List every sentence that contains the word "book" in the text about old whale episodes and a book fair, which stands below. Quote each one in full, in the order in which they appear.

Start of Selected extract

As an adult with access to Youtube, I have gone back and watched the old episodes of The Undersea World of Jacques Cousteau. One of the episodes on whales and whaling actually showed very little of the whales, by modern standards. The video technology of the seventies just wasn’t there yet. It wasn’t until I walked into that RIF book fair that the final puzzle piece fell into place.

It was Farley Mowat’s A Whale For The Killing that did it. It was an actual grown up book, which appealed to me. It had “whale” in the title, which also appealed to me. And when the teacher overseeing the book fair stopped me momentarily and asked “are you sure that’s going to be the right book for you?” I knew it was the right book for me.

End of Selected extract
Start of Source material

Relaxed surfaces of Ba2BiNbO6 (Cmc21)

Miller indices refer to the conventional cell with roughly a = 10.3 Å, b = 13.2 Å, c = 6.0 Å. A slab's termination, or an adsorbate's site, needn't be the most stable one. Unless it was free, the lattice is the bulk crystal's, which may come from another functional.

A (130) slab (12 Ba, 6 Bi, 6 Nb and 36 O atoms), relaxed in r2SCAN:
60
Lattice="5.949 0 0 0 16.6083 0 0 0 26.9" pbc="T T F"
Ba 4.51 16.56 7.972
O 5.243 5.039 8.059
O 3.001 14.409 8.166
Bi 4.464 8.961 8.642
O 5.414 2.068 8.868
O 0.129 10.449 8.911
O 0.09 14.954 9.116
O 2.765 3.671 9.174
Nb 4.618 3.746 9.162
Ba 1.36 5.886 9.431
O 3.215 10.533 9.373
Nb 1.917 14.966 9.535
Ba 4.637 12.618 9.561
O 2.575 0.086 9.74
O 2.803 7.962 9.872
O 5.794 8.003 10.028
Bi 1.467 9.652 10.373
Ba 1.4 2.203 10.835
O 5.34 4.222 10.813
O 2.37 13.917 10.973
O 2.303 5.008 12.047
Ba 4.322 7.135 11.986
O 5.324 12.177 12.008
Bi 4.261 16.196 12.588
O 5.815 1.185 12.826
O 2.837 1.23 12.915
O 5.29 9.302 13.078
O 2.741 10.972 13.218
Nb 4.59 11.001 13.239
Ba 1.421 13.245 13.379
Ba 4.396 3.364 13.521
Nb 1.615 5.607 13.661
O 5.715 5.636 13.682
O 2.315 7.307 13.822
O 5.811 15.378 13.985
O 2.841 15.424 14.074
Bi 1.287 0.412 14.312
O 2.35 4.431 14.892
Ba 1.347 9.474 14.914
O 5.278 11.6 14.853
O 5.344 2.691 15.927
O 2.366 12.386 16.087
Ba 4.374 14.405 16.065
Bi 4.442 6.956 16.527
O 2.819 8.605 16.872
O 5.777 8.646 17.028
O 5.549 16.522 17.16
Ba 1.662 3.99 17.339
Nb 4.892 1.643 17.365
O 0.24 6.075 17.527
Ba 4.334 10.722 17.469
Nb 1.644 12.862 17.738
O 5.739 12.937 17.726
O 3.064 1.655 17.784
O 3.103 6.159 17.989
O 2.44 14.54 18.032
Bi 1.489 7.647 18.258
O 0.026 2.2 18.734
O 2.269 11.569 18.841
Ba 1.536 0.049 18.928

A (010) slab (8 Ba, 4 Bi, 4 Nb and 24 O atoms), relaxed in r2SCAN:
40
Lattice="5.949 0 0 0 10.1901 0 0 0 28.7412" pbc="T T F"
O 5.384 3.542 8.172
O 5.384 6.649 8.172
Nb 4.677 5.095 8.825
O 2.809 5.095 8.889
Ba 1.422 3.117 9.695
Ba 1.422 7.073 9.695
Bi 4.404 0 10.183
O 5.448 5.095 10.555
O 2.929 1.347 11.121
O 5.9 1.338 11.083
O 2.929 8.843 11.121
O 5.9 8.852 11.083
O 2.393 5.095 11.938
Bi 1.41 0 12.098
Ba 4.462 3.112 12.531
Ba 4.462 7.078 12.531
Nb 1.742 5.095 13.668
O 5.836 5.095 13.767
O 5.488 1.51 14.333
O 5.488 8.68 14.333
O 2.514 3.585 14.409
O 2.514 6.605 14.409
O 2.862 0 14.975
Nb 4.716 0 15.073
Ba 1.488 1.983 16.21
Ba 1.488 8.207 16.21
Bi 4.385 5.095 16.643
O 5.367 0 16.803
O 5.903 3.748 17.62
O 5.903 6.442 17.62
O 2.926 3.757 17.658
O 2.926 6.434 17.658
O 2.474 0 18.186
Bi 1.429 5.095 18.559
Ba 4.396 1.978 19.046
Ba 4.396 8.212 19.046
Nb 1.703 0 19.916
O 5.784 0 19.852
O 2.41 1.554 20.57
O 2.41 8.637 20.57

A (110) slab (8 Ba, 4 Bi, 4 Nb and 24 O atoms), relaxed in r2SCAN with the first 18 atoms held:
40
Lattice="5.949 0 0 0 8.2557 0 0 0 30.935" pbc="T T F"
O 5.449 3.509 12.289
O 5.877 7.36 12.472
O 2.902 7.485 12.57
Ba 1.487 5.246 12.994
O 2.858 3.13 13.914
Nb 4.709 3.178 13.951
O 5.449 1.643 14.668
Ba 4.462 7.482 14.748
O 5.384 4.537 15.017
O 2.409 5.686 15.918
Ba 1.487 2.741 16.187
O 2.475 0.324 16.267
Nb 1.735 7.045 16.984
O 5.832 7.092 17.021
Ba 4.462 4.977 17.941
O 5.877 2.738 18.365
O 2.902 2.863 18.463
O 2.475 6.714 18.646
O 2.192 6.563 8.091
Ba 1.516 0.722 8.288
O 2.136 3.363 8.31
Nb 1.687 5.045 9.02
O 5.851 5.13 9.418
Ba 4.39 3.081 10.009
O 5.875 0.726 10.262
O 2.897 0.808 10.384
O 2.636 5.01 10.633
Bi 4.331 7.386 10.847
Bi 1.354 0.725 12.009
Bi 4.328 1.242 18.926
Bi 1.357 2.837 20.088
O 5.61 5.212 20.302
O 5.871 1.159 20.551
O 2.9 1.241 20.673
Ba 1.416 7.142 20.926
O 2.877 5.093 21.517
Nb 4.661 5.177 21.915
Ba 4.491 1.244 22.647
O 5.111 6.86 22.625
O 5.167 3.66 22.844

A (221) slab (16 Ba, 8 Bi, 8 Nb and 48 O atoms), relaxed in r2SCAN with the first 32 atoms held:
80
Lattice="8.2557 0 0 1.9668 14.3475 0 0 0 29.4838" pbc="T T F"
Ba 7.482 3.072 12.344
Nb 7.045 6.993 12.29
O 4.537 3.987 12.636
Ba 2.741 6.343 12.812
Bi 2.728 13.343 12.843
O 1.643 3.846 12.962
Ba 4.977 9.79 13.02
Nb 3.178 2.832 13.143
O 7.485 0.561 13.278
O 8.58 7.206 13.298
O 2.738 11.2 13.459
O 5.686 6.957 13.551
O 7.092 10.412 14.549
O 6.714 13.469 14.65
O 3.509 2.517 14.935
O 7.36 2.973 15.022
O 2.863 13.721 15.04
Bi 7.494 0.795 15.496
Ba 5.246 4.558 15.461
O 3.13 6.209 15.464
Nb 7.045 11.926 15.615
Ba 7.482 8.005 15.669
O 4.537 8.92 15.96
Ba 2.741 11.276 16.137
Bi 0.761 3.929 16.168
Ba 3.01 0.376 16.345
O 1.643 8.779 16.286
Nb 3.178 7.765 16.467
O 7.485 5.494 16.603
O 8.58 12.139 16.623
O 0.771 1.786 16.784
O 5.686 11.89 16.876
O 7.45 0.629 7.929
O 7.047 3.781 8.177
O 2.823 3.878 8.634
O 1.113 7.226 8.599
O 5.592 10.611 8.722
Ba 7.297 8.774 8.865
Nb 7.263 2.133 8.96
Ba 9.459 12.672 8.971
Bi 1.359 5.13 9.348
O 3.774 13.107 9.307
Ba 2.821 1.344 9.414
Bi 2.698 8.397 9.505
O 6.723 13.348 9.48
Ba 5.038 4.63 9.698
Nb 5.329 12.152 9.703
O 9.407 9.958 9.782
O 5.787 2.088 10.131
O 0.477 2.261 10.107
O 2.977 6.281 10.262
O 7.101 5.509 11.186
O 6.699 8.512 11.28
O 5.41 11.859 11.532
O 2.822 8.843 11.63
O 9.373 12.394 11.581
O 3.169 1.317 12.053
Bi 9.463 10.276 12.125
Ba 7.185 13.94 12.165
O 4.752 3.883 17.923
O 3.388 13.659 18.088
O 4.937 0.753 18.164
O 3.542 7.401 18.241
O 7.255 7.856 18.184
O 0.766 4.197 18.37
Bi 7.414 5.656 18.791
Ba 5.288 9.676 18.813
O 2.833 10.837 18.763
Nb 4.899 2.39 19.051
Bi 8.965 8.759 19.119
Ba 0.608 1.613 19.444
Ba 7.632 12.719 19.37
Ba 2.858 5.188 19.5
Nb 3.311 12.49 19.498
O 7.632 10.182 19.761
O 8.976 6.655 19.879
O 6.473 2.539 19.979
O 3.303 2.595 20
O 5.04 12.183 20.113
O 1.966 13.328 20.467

End of Source material
Start of Source material

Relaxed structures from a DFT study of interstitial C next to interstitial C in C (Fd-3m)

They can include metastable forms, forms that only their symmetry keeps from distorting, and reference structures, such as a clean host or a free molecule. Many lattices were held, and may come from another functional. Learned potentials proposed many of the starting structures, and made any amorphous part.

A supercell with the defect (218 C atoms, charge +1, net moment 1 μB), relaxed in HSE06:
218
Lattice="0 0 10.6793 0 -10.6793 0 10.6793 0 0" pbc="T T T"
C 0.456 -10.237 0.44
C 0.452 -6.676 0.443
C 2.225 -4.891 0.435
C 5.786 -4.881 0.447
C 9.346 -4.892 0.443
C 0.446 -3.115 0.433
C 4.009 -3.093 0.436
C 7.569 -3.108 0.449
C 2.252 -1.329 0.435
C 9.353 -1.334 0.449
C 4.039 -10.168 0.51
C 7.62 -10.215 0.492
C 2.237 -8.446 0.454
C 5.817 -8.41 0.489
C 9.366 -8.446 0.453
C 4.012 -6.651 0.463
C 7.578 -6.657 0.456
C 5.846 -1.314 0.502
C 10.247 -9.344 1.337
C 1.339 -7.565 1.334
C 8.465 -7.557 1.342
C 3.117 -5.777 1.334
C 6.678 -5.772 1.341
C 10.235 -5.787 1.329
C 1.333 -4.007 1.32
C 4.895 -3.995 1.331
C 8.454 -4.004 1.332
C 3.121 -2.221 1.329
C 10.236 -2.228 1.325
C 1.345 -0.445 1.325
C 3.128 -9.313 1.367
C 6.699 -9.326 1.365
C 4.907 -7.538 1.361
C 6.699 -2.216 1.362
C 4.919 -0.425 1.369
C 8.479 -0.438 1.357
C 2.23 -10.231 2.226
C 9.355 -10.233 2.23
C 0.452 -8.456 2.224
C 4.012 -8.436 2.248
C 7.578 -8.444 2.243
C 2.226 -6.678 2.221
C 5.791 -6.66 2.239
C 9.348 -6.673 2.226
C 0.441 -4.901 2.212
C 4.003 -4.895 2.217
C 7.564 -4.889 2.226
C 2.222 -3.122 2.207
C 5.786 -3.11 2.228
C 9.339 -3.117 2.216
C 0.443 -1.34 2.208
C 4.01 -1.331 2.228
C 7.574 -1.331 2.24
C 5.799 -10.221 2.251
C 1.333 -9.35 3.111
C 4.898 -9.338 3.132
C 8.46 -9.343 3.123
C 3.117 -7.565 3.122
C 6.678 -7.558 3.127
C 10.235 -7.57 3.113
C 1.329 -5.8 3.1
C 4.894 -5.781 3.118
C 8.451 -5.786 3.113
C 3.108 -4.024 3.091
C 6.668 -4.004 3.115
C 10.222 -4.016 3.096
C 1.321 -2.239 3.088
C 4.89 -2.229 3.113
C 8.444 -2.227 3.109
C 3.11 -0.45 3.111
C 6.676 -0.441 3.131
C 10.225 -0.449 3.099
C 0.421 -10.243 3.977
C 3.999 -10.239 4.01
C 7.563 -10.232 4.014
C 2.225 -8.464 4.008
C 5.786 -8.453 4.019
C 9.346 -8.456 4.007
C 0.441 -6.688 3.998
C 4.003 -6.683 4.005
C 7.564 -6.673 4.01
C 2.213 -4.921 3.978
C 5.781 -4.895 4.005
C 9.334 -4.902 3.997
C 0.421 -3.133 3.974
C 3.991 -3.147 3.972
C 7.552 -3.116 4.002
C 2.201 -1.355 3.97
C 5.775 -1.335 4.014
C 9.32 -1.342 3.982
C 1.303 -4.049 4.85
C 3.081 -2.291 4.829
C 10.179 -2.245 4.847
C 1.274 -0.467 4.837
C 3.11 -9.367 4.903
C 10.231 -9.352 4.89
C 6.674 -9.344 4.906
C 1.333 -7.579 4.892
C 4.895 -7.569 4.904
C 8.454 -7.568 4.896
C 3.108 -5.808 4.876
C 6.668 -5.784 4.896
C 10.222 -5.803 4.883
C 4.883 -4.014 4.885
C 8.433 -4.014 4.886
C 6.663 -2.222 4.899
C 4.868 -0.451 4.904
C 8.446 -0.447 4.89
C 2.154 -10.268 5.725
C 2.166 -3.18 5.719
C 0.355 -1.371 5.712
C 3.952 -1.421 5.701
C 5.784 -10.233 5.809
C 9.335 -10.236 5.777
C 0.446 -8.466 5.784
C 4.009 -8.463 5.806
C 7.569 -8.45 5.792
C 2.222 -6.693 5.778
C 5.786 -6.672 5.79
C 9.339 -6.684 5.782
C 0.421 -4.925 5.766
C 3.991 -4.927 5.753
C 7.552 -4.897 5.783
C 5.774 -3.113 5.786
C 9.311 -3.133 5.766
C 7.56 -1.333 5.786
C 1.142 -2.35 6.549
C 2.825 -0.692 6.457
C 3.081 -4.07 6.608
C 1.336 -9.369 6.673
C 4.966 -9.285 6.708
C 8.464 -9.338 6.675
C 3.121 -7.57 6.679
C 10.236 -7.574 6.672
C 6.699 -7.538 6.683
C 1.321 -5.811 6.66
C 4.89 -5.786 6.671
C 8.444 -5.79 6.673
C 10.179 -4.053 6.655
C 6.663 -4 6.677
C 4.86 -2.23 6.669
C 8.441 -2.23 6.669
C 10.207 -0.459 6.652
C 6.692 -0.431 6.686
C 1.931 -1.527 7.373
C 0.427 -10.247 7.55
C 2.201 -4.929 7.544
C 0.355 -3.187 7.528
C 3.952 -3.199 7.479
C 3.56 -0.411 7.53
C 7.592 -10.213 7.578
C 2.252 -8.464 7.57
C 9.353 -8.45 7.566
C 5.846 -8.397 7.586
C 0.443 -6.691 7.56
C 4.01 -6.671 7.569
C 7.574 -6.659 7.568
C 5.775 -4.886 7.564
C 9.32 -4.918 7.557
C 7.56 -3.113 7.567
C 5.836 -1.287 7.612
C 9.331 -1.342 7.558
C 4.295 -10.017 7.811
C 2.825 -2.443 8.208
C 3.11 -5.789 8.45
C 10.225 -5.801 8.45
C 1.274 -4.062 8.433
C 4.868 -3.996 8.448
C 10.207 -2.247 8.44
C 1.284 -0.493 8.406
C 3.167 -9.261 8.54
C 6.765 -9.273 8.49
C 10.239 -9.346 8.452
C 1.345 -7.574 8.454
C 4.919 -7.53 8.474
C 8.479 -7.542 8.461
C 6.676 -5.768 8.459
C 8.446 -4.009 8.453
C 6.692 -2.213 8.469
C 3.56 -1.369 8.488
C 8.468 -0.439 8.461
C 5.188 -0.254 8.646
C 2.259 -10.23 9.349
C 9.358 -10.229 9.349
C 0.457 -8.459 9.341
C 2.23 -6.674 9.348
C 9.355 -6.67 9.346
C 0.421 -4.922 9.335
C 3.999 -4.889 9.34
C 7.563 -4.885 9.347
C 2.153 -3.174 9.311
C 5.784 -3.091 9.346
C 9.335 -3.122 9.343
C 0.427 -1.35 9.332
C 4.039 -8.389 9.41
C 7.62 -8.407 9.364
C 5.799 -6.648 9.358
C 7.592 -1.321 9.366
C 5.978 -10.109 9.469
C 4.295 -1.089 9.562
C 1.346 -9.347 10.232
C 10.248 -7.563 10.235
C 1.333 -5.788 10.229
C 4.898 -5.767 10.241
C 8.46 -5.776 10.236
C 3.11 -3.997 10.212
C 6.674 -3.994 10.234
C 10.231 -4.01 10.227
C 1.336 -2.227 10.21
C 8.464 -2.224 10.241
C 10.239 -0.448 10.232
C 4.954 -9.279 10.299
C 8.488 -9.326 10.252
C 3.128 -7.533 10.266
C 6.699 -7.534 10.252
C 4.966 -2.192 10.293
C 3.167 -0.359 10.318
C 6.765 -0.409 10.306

End of Source material
Start of Source material

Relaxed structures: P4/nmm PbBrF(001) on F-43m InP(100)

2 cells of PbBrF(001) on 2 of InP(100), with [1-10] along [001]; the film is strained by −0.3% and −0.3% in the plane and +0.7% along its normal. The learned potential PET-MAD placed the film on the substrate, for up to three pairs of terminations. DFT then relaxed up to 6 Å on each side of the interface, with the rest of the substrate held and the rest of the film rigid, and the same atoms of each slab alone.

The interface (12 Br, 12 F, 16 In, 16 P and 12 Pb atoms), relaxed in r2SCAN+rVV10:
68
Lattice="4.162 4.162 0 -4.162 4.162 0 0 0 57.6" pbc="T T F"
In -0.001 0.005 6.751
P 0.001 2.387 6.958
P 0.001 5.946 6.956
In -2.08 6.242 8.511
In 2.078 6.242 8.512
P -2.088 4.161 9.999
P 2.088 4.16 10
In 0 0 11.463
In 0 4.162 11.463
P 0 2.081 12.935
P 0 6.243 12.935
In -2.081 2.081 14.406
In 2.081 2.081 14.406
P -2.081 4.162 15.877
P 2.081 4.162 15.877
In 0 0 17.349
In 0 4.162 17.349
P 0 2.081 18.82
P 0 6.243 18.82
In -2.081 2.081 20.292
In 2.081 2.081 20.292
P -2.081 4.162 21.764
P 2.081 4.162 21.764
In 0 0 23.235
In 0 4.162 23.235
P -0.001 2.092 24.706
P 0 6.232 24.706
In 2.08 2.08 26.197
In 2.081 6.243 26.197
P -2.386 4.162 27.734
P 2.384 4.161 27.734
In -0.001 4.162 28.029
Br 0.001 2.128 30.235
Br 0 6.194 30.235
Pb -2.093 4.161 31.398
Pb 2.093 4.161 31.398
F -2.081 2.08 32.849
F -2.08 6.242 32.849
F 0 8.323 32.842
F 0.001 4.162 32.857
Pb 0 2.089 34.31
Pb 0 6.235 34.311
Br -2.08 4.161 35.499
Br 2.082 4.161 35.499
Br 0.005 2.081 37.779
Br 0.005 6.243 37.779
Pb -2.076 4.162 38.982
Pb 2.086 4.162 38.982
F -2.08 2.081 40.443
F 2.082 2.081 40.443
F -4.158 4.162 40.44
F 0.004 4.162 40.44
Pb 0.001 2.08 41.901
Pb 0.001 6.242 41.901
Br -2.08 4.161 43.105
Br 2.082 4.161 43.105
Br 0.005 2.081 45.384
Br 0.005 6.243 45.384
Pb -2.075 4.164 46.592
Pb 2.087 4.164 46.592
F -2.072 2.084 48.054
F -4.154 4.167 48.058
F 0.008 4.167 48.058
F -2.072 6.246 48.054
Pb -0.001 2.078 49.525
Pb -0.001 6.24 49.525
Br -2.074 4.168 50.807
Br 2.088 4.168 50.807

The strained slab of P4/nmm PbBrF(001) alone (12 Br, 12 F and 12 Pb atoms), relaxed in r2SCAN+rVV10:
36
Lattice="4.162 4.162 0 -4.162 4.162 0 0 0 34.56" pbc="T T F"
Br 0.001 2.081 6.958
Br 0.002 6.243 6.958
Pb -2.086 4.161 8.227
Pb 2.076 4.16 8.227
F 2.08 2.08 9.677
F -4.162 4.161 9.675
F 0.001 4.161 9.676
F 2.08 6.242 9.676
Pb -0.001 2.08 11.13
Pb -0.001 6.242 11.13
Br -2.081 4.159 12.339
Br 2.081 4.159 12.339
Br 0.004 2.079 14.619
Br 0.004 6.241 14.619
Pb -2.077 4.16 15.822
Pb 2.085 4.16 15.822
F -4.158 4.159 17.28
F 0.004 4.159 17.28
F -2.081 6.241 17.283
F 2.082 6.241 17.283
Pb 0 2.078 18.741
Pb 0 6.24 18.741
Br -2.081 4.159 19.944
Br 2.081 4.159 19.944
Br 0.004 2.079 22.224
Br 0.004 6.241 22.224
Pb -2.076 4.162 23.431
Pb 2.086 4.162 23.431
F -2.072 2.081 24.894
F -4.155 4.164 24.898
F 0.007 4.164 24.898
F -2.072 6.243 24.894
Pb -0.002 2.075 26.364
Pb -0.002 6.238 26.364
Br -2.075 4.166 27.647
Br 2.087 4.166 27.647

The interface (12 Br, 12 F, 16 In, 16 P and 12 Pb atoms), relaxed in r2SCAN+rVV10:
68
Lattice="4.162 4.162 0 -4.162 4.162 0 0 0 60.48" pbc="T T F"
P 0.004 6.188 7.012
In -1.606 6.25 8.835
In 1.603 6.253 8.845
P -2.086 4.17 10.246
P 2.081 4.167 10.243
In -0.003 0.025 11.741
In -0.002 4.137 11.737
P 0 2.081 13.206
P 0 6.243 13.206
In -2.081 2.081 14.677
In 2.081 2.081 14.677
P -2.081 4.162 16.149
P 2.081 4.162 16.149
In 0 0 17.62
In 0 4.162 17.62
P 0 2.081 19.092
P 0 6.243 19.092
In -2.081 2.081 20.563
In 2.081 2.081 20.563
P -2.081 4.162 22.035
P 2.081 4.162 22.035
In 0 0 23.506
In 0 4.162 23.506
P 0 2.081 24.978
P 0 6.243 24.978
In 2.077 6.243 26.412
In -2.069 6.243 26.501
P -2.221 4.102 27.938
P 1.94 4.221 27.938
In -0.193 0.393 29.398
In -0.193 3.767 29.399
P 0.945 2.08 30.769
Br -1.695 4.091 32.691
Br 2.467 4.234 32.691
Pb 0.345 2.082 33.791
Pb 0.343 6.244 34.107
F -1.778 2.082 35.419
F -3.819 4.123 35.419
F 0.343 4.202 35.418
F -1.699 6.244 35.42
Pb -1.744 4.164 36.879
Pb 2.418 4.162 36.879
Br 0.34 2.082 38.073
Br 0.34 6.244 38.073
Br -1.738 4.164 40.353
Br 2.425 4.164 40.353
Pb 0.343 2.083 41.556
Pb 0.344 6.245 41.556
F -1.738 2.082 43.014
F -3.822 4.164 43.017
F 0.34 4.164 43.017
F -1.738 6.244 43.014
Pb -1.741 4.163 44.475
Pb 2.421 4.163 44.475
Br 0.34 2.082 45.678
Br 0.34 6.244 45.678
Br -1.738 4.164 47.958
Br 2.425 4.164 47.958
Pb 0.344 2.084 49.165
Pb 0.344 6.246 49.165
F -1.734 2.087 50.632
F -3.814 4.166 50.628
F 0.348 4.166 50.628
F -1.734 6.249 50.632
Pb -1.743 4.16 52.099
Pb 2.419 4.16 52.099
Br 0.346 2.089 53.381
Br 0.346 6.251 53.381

End of Source material

## Output of the task
- It wasn’t until I walked into that RIF book fair that the final puzzle piece fell into place.
- It was an actual grown up book, which appealed to me.
- And when the teacher overseeing the book fair stopped me momentarily and asked “are you sure that’s going to be the right book for you?” I knew it was the right book for me.